Overall, the maximum rainfall intensity could be nowcasted for a 1 h lead time. For both the 20210721 and 20211005 events, the change process of rainfall can be predicted, but, due to the systematic error of the quantitative precipitation estimation method, there are outliers in some periods. For the 20221001 event, due to the low rainfall intensity and short duration, there are large anomalies in the forecasted rainfall. DR2A-UNet forecasted the rainfall peak more accurately with fewer outliers compared to U-Net and U-Net++, and the forecasted maximum rainfall intensity is closer to the actual. The nowcasted rainfall for the 2 h lead time had a large error, and it was more difficult to reflect the actual rainfall process.

5. Discussion

The main innovation of this study was the rapid and effective realization of echo extrapolation and rainfall nowcasting utilizing the Double Recurrent Residual and Attention gates U-Net (DR2A-UNet) and QPE approach. However, it was difficult to produce reliable nowcasts with a long lead time and heavy rainfall with short duration. This conclusion was consistent with Liu et al. [15], who employed a deep-learning strategy and obtained successful outcomes only for short periods of rainfall forecasting.

With the continuation of the extrapolation duration, the accuracy of the echo extrapolation decreases significantly and there is a clear trend of homogenization for strong echoes. The reason for this can be attributed to the fact that deep learning uses a single MSE loss function, causing more feature information to be lost. Tian et al. [31] also pointed out that the MSE loss function is usually unable to simulate radar echo intensities with multimodal and skewed distributions. Since the ratio of reflectivity intensities in radar images is usually unbalanced, some balancing loss functions have been used in many studies when training deep-learning models to extrapolate radar images, giving more weight to strong echoes to avoid echo homogenization [9]. This study follows this idea and uses the BMSE loss function to train a deep-learning model, which leads to some improvement in the homogenization phenomenon. Han et al. [30] used a combined BMSE and BCELoss loss function. Yin et al. [34] carried out radar echo extrapolation using a combined MSE and SSIM loss function, which outperformed the extrapolation with a single loss function. Therefore, in future research, a combined loss function can be used to improve the model accuracy.

REQUIRED WORK —
- a) In the rainfall nowcasting text, which loss function does "This study" use to train its deep-learning model?
- b) List the three rainfall events, by their numeric labels, that the rainfall nowcasting text mentions.

AVAILABLE DATA —
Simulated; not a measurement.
{"formula": "NaMnAs", "space_group": "P4/nmm", "property": "electric field gradients and quadrupole couplings", "method": {"name": "r²SCAN", "program": "dft", "known_error": "In our tests on 74 crystals, none a known magnet or with a U, 83 quadrupole couplings lay typically 10% from the measured ones, but small ones can be far off, and in four salts with nearly degenerate d orbitals Fe's Mössbauer splittings were mostly 1.6 to 3 times too large."}, "notes": ["The gradients are for atoms at rest. Vzz is the tensor's principal value of largest size. A coupling is the size of eQVzz/h, for the isotope's tabulated quadrupole moment Q (Stone, IAEA, INDC(NDS)-0833, 2021).", "The gradients are those of the magnetic state, whose order, uneven filling of the orbitals or slight distortion can give a site a gradient or an asymmetry that the structure's symmetry forbids. Where it makes a site's atoms differ, the largest is given. An NQR line leaves out the hyperfine field of that order, which would split it.", "The remaining notes are on the crystal's structure and ground state.", "r²SCAN can choose the wrong magnetic order, or give one to a crystal that really has none."], "caution": "The crystal's structure or ground state is in some doubt; see the notes after the results.", "structure": {"origin_choice": 2, "cell": {"a": 4.178, "c": 7.042}, "sites": [["Na", "2c", 0.25, 0.25, 0.3561], ["Mn", "2a", 0.75, 0.25, 0], ["As", "2c", 0.25, 0.25, 0.7877]], "relaxed_in": "r²SCAN", "starting_structure": "a measured one from the Crystallography Open Database"}, "values": {"sites": {"Na": {"Vzz_1e21_V_per_m2": -0.29, "asymmetry": 0.0, "isotope": "23Na", "quadrupole_coupling_size_MHz": 0.723, "highest_NQR_line_MHz": 0.361}, "Mn": {"Vzz_1e21_V_per_m2": 1.82, "asymmetry": 0.0, "isotope": "55Mn", "quadrupole_coupling_size_MHz": 14.5, "highest_NQR_line_MHz": 4.36}, "As": {"Vzz_1e21_V_per_m2": -1.41, "asymmetry": 0.0, "Vzz_axis": "along c", "isotope": "75As", "quadrupole_coupling_size_MHz": 10.6, "highest_NQR_line_MHz": 5.31}}}, "ground_state": {"method": "r²SCAN", "program": "dft", "energy_above_hull_meV_per_atom": 0, "magnetic_order": "antiferromagnetic"}, "notes_on_the_results": {"notes": ["By Löwdin's projections, As's p orbital along the axis of Vzz holds 1.55 electrons, and the two across it 1.50 each on average. These counts move charge from anions to cations, so they compare only between sites with like neighbours, and to about 0.03 electron. In our tests an imbalance of under 0.2 electron followed the gradient poorly.", "The remaining notes are on the crystal's structure and ground state.", "Without a U, the gap in r²SCAN of a compound with moments on an open d shell can be several times too narrow."]}, "run_times": {"this_property": ["r²SCAN single point with electric field gradients (6 atoms, 294 k-points, spin-polarised): 25 s on 4 vCPUs (AMD EPYC).", "r²SCAN single point (6 atoms, 294 k-points, spin-polarised): 24 s on 4 vCPUs (AMD EPYC).", "Together these used 3.3 vCPU-minutes."]}}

EXERCISE RESULTS —
- a) The BMSE loss function.

- b) 20210721, 20211005 and 20221001